[GZG] Re: Was FTL, now FTL comms

4 posts ยท Jul 29 2005 to Jul 30 2005

From: David Billinghurst <davebill@c...>

Date: Fri, 29 Jul 2005 21:30:47 +1200

Subject: [GZG] Re: Was FTL, now FTL comms

Hi Scott,

The basic rules don't mention any 'strategic' stuff, like comms, at all.

I've always been quite comfortable with interstellar communications moving at
the speed of the fastest courier ship. Gives a bit of delayed reaction for
fleet movements so that, as someone else has pointed, a command system
of pre-plotted moves, such as in Fifth Frontier War, models the
communication lag quite nicely.

> Of course, a lot of that depends on the existence and nature of FTL

Ursula Le Guin's 'ansible' (sp?) communication system was much like a (very)
long distance telephone call. So word of the invasion would come through, like
via telegraph, and then the fleet would be dispatched and would still
have to move to the point of contact - possibly better for a campaign
where the players are both strategic commanders and fleet commanders and want
to know what's happening each move. If the ansible system required a gravity
well or very long array (ie orbit diametre) to work, then the fleets would be
out of contact with the High Command until they managed to hook up with the
local 'telegraph' office.

> Is it possible/feasible to detect an invading fleet before they drop

In one of the back-files, someone coined a lovely phrase for the
bow-wave of
an FTL ship or fleet re-entering real-space - but I can't remember it
  David Weber calls it a hyper foot-print, but I'm sure there is a more
elegant term for it.

The suggestion was that this might be detectable up to several hours before
re-entry so defenders might begin to react but were unlikely to be able
to
intercept immediately on re-entry (unless unfortunate enough to be right
under the re-entry point).

Regards

From: John Atkinson <johnmatkinson@y...>

Date: Fri, 29 Jul 2005 21:30:05 +0200

Subject: Re: [GZG] Re: Was FTL, now FTL comms

> On 7/29/05, David Billinghurst <davebill@clear.net.nz> wrote:

> I've always been quite comfortable with interstellar communications

Here's the problem.

In history, where nations were large enough and comms primitive enough for
there to be a significant time lag, local commanders had a LOT of leeway. In
some cases, as of certain times and places in the British Empire, the local
officials could provoke a war, fight it, and impose peace terms before the
central government could figure out precisely what was happening.
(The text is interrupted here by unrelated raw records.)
First-principles data

Ti(CH3C(CH3)O) adsorbed on Si-terminated C54-TiSi2(111) | optB88-vdW//rev-vdW-DF2 (remark: the same calculation in rev-vdW-DF2 missed its lab check) | formation energy (against Ti(s), CH4(g), H2O(g) and H2(g)): 0.55 eV
SiHCl₂ adsorbate on Mo(321) | optB88-vdW//rev-vdW-DF2 (remark: the same calculation in rev-vdW-DF2 missed its lab check) | formation energy (against HCl(g), SiH4(g) and H2(g)): -4.35 eV
Co(tmeda)Cl adsorbed on Al/Co-terminated CoAl(110), tmeda: tetramethylethylenediamine | RPBE//rev-vdW-DF2 (remark: the same calculation in rev-vdW-DF2 missed its lab check; some starts fell apart, so it may be short-lived) | formation energy (against Co(s), CH4(g), NH3(g), HCl(g) and H2(g)): 6.69 eV
SiIOH(ads) on Mo₅Si₃(110) with Si termination | optB88-vdW//rev-vdW-DF2 (remark: the same calculation in rev-vdW-DF2 missed its lab check) | formation energy (against H2O(g), SiH4(g), HI(g) and H2(g)): -2.75 eV
fluorine incorporated in place of oxygen in the amorphous InGaZnO₄ network, on O site, pre-defect bond distances to Ga/Zn/Zn = 1.83/1.93/1.96 Å, E_C − E_F = 0, w.r.t. ½F₂ and ½O₂ | r²SCAN (remark: a learned potential made the glass; not checked against measurements; one site in one model; the ion has left its site, so it's more like an interstitial near a neutral vacancy) | formation energy (charge -1): 0.74 eV
CH3CH2CH2CH adsorbed on N/Ti-terminated TiN(100) | RPBE//rev-vdW-DF2 (remark: the same calculation in rev-vdW-DF2 missed its lab check) | formation energy (against CH4(g) and H2(g)): 4.88 eV
Ti(CH3C(CH2)CH3)Cl3 adsorbed on Al-terminated γ-TiAl(110) | r²SCAN+rVV10//rev-vdW-DF2 (remark: the same calculation in rev-vdW-DF2 missed its lab check; some starts fell apart, so it may be short-lived; the slab's lower magnetic state isn't used) | formation energy (against Ti(s), CH4(g), HCl(g) and H2(g)): -2.67 eV
Cl_O defect in a-In-Zn-O (In/Zn = 1/3), site average, E_F at the conduction-band edge, referenced to ½Cl₂ and ½O₂ | DD-PBE0 (remark: a learned potential made the glass; not checked against measurements; some sites trap no further electrons) | formation energy (charge +1): 1.73 eV
near-interface V_O, SiO₂ on Si-strained Si₀.₇₅Ge₀.₂₅(110), a-SiO₂, distance to interface 2: 0.6 Å, site coordination: 2 Si, E_F = E_VBM(Si₀.₇₅Ge₀.₂₅), reference: O₂ molecule | HISS (remark: one site in one model; not converged with the cell's size; not checked against measurements) | formation energy (charge +2): 7.73 eV
O_i near the a-HfO₂/a-InGaZn₄O₇ interface, 4.3 Å into the amorphous HfO2 from interface 1, bonded to 2 Hf + 1 O at charge +2, bonded to 3 Hf at charge -2, Fermi level at the VBM of amorphous InGaZn4O7, against O2 molecules | HSE06 (remark: one site in one model; not converged with the cell's size; not checked against measurements) | formation energy (charge +2): -1.76 eV | formation energy (charge +1): -1.01 eV | formation energy (charge -1): 2.74 eV | formation energy (charge -2): 4.23 eV
water interstitial (H2O or 2 OH) in amorphous In-Ga-Zn oxide of atomic ratio In:Ga:Zn = 3:1:1, at a site beside a void where it rests at charge 0 as two hydroxyls, with O bonded to Zn at 2.05 Å, In at 2.10 Å, In at 2.53 Å, and O bonded to In at 2.19 Å, In at 2.22 Å, In at 2.33 Å, Fermi level at the conduction band minimum, against water vapour | r²SCAN (remark: a learned potential made the glass; not checked against measurements, and a related check on crystals missed; without dispersion; one site in one model) | formation energy (charge 0): -0.99 eV
SiHI2 adsorbed on Si-terminated CoSi2(111) precovered with 4.0 (Cp) per nm², 1.49 nm² cell | RPBE//rev-vdW-DF2 (remark: the same calculation in rev-vdW-DF2 missed its lab check on clean surfaces; the layer rearranges into a higher form than its reference, and a lower one may exist) | formation energy (against HI(g), SiH4(g) and H2(g)): 0.82 eV
Al(C2H5)Cl adsorbed on Al/Rh-terminated RhAl(110) | r²SCAN+rVV10//rev-vdW-DF2 (remark: the same calculation in rev-vdW-DF2 missed its lab check) | formation energy (against Al(s), CH4(g), HCl(g) and H2(g)): -1.47 eV
CH₂C(C)CH₂ on Si-terminated tetragonal MoSi₂(112) | RPBE//rev-vdW-DF2 (remark: the same calculation in rev-vdW-DF2 missed its lab check) | formation energy (against CH4(g) and H2(g)): 4.98 eV
CCHCHCO adsorbate on Ru(0001) | rev-vdW-DF2 (remark: this method missed its lab check) | formation energy (against CH4(g), H2O(g) and H2(g)): 3.58 eV
atomic rhodium on the Rh(111) surface precovered with nitrogen at 6.0 atoms/nm², in-plane cell area 1.01 nm² | optB88-vdW//rev-vdW-DF2 (remark: the same calculation in rev-vdW-DF2 missed its lab check on clean surfaces; the layer has a lower arrangement that the search missed) | formation energy (against Rh(s)): 1.02 eV | change in adsorption energy from the clean surface (positive if weaker): -0.45 eV
interstitial H near the interface of nitrided SiO2 on 4H-SiC(11-20), 1.5 Å into the amorphous SiO2 from interface 2, bonded to 1 N at charge +1, bonded to 1 Si at charge -1, Fermi level at the VBM of 4H-SiC, against H2 molecules | r²SCAN (remark: one site in one model; not checked against measurements) | formation energy (charge -1): 3.19 eV
CH on the Ni/Si-terminated NiSi(111) surface at an initial Si adatom coverage of 7.8 nm⁻², in-plane cell area 1.16 nm² | r²SCAN+rVV10//rev-vdW-DF2 (remark: the same calculation in rev-vdW-DF2 missed its lab check on clean surfaces; the surface itself rearranges) | formation energy (against CH4(g) and H2(g)): 0.83 eV | change in adsorption energy from the clean surface (positive if weaker): -0.12 eV
SiH3SiHSiH3 adsorbed on Si-terminated Mo3Si(110) | rev-vdW-DF2 (remark: this method missed its lab check; an adsorbate has partly split) | formation energy (against SiH4(g) and H2(g)): -2.10 eV
[CH3][N]1[Si]2[N]([CH3])[C]12[CH3] adsorbed on Co(0001) | r²SCAN+rVV10//rev-vdW-DF2 (remark: the same calculation in rev-vdW-DF2 missed its lab check) | formation energy (against CH4(g), NH3(g), SiH4(g) and H2(g)): 2.92 eV
one added water molecule (whole or as two hydroxyls) in amorphous In-Zn oxide (In:Zn = 1:2), at a site beside a void where it rests at charge 0 as two hydroxyls, with O bonded to Zn at 1.99 Å, In at 2.18 Å, In at 2.36 Å, and O bonded to In at 2.20 Å, In at 2.21 Å, Zn at 2.46 Å, Fermi level at the conduction band minimum, against water vapour | DD-PBE0 (remark: a learned potential made the glass; not checked against measurements, and a related check on crystals missed; without dispersion; one site in one model) | formation energy (charge 0): -1.19 eV
interstitial O in amorphous In2O3, at a site where it rests at charge 0 as a peroxide ion, with O bonded to In at 2.13 Å, In at 2.21 Å, and O bonded to In at 2.18 Å, In at 2.28 Å, Fermi level at the conduction band minimum, against ½O2 | HSE06 (remark: a learned potential made the glass; not checked against measurements, and a related check on crystals missed; one site in one model) | formation energy (charge 0): 0.65 eV | formation energy (charge -2): 0.03 eV
hfac adsorbed on Ir(111), hfac: hexafluoroacetylacetonate | optB88-vdW//rev-vdW-DF2 (remark: the same calculation in rev-vdW-DF2 missed its lab check) | formation energy (against H2O(g), CH4(g), HF(g) and H2(g)): 8.30 eV
CH₂NC on Si-terminated RhSi(011) (MnP prototype, axes b < a < c) | optB88-vdW//rev-vdW-DF2 (remark: the same calculation in rev-vdW-DF2 missed its lab check) | formation energy (against CH4(g), NH3(g) and H2(g)): 3.14 eV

An interstellar empire of that size would rely heavily on an officer corps
highly trained and with a thorough doctrinal background so that they will make
the right decision even if it contradicts orders from the central government.

So written orders, unless they approach the complexity of real OPORDS, will
never capture what a system like that really is. If the local commander is
smart and lucky he'll be taking advantage of opportunities that the central
government cannot predict. If he's a
well-bred idiot, then he'll be misunderstanding and otherwise screwing
up even the best orders.

The other issue is that the local commander will be making those decisions
based on his knowledge of local conditions, not strategic, which the player
(as the central government) sees.

Personally, grand strategic games give me a splitting headache and I'll leave
them for them what like that stuff.

From: Nyrath the nearly wise <nyrath@c...>

Date: Fri, 29 Jul 2005 20:20:27 -0400

Subject: Re: [GZG] Re: Was FTL, now FTL comms

> David Billinghurst wrote:

Agreed. That mechanism is so elegant. It gets the job done and it gets it done
painlessly.
        http://www.projectrho.com/game/fifthfrontierwar.html

> If the ansible system required a gravity

IIRC in the "Renegade Legion" wargames, they take this to extremes. The FTL
communication installations are actually the main thing of value that the
various sides are fighting over.

> In one of the back-files, someone coined a lovely phrase for the

Oh, now I'm not going to be able to rest until it turns up. In an old Murray
Leinster short story (about a dog named "Buck")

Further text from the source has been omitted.